About this task: Using the listing below, print exactly everything from the line with "At the PBE level, TiHfGe₂Si₂" down to the line with "At the PET-OMat-S", both included, and nothing more.

Record excerpts:
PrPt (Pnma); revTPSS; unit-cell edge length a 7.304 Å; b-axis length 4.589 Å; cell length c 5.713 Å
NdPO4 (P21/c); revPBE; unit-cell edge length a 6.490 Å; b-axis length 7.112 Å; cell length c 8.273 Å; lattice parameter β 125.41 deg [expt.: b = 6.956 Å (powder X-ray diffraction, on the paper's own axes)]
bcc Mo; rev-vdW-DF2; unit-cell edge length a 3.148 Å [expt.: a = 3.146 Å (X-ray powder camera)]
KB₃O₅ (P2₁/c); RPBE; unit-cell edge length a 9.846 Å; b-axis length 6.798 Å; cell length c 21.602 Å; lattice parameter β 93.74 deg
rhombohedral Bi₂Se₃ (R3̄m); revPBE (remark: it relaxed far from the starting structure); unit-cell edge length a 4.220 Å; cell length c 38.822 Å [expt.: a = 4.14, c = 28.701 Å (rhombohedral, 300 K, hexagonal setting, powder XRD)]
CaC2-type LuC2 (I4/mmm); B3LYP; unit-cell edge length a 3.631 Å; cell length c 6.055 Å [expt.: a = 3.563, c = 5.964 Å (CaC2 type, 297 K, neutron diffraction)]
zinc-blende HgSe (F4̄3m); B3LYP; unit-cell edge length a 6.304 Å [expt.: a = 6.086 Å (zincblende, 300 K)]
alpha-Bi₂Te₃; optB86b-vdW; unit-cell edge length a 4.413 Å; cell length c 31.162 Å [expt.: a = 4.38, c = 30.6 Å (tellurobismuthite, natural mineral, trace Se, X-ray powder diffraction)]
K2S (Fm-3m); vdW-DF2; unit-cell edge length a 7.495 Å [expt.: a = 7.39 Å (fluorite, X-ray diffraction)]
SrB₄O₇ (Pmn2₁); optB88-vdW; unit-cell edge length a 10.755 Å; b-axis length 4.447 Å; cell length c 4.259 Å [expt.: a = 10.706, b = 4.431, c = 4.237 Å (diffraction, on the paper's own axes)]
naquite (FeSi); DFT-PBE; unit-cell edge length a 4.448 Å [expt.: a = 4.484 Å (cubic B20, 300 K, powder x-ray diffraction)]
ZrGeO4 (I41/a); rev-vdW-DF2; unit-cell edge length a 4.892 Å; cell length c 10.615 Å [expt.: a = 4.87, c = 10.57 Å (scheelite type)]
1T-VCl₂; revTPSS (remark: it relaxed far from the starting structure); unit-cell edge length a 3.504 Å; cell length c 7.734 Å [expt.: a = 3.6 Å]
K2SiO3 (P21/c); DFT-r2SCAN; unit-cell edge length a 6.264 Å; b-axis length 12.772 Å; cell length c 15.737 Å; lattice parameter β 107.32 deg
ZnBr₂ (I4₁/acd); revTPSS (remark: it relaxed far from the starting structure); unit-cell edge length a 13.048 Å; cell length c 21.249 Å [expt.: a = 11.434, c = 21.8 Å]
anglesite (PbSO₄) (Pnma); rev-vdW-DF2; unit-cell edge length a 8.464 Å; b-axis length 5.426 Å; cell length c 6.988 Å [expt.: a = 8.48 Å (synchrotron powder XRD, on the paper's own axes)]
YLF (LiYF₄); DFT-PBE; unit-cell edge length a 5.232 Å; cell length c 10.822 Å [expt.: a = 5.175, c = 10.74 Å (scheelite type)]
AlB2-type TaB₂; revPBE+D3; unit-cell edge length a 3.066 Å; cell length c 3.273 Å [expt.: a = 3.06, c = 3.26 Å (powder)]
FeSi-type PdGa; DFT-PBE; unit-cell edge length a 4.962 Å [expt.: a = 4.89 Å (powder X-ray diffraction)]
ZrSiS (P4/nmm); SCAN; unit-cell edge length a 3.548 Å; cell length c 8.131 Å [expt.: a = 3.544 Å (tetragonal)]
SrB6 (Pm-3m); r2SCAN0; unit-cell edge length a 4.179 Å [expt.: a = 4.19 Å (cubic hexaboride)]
* * *
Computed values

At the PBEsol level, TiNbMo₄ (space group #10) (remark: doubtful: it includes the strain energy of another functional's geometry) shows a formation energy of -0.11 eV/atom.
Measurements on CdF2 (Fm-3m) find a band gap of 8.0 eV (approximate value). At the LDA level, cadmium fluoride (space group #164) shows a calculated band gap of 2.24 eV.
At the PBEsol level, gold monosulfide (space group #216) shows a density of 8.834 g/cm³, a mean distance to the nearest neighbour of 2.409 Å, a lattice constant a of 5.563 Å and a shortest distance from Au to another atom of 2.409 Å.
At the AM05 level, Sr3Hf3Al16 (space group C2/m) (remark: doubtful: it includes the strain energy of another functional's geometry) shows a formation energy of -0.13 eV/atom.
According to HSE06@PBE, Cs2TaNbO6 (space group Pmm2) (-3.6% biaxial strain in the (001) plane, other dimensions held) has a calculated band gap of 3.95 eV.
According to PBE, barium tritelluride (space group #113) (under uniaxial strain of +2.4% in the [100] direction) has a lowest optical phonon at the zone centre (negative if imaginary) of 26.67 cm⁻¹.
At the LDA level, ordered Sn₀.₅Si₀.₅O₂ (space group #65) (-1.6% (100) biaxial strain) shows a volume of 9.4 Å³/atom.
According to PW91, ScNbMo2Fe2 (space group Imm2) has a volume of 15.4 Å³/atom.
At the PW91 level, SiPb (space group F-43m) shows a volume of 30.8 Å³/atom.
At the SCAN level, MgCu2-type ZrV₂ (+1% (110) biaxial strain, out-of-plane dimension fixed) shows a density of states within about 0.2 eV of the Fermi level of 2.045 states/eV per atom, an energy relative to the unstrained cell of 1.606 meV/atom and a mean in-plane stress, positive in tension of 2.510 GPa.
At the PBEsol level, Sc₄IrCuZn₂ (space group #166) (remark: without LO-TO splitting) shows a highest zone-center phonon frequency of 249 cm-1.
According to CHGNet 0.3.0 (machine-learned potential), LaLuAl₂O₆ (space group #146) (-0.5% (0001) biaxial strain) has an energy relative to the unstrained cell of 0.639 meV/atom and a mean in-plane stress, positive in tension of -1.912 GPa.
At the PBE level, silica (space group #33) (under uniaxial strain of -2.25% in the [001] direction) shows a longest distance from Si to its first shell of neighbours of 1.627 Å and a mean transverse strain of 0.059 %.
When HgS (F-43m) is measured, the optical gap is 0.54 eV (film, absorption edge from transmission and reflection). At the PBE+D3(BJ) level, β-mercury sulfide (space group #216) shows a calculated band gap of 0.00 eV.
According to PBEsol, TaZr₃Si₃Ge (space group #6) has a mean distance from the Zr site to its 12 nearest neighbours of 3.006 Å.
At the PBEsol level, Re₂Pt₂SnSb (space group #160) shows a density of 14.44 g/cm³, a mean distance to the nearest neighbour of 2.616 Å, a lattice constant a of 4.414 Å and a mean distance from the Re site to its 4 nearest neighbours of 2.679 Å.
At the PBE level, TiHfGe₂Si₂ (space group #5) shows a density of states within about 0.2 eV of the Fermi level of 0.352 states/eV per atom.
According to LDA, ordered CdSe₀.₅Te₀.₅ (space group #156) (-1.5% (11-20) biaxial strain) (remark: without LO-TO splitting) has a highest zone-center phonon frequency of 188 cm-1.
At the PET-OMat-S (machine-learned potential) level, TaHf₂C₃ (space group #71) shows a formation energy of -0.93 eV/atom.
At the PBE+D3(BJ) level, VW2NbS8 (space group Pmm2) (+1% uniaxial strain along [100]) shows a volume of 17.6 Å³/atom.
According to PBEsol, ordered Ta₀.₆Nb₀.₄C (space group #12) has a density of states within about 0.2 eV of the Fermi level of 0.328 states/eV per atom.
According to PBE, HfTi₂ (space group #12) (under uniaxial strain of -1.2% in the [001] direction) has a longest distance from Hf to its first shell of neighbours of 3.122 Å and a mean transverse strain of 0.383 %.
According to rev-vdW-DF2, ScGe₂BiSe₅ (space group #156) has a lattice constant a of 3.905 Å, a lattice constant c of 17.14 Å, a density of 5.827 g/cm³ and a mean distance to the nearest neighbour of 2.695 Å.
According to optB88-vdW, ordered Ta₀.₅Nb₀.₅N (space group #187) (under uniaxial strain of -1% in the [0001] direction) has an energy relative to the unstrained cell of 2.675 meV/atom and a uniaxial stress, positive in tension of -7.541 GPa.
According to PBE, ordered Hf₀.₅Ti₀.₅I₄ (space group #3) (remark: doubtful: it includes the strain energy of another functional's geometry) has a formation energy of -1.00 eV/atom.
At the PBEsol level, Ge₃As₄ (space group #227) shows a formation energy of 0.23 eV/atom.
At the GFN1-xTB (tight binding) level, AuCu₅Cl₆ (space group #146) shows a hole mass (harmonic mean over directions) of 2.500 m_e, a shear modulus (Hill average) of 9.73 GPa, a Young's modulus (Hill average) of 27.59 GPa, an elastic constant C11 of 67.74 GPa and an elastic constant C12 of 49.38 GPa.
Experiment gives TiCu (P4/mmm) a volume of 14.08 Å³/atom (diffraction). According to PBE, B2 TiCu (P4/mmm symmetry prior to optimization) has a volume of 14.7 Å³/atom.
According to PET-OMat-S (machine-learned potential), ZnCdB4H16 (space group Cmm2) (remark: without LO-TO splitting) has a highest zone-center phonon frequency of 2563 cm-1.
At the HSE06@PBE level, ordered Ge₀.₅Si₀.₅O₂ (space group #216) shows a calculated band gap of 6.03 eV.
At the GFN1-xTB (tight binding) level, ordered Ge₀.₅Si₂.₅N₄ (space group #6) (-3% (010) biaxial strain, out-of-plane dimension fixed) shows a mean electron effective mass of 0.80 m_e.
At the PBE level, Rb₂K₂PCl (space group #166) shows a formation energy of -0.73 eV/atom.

Exercise response:
At the PBE level, TiHfGe₂Si₂ (space group #5) shows a density of states within about 0.2 eV of the Fermi level of 0.352 states/eV per atom.
According to LDA, ordered CdSe₀.₅Te₀.₅ (space group #156) (-1.5% (11-20) biaxial strain) (remark: without LO-TO splitting) has a highest zone-center phonon frequency of 188 cm-1.
At the PET-OMat-S (machine-learned potential) level, TaHf₂C₃ (space group #71) shows a formation energy of -0.93 eV/atom.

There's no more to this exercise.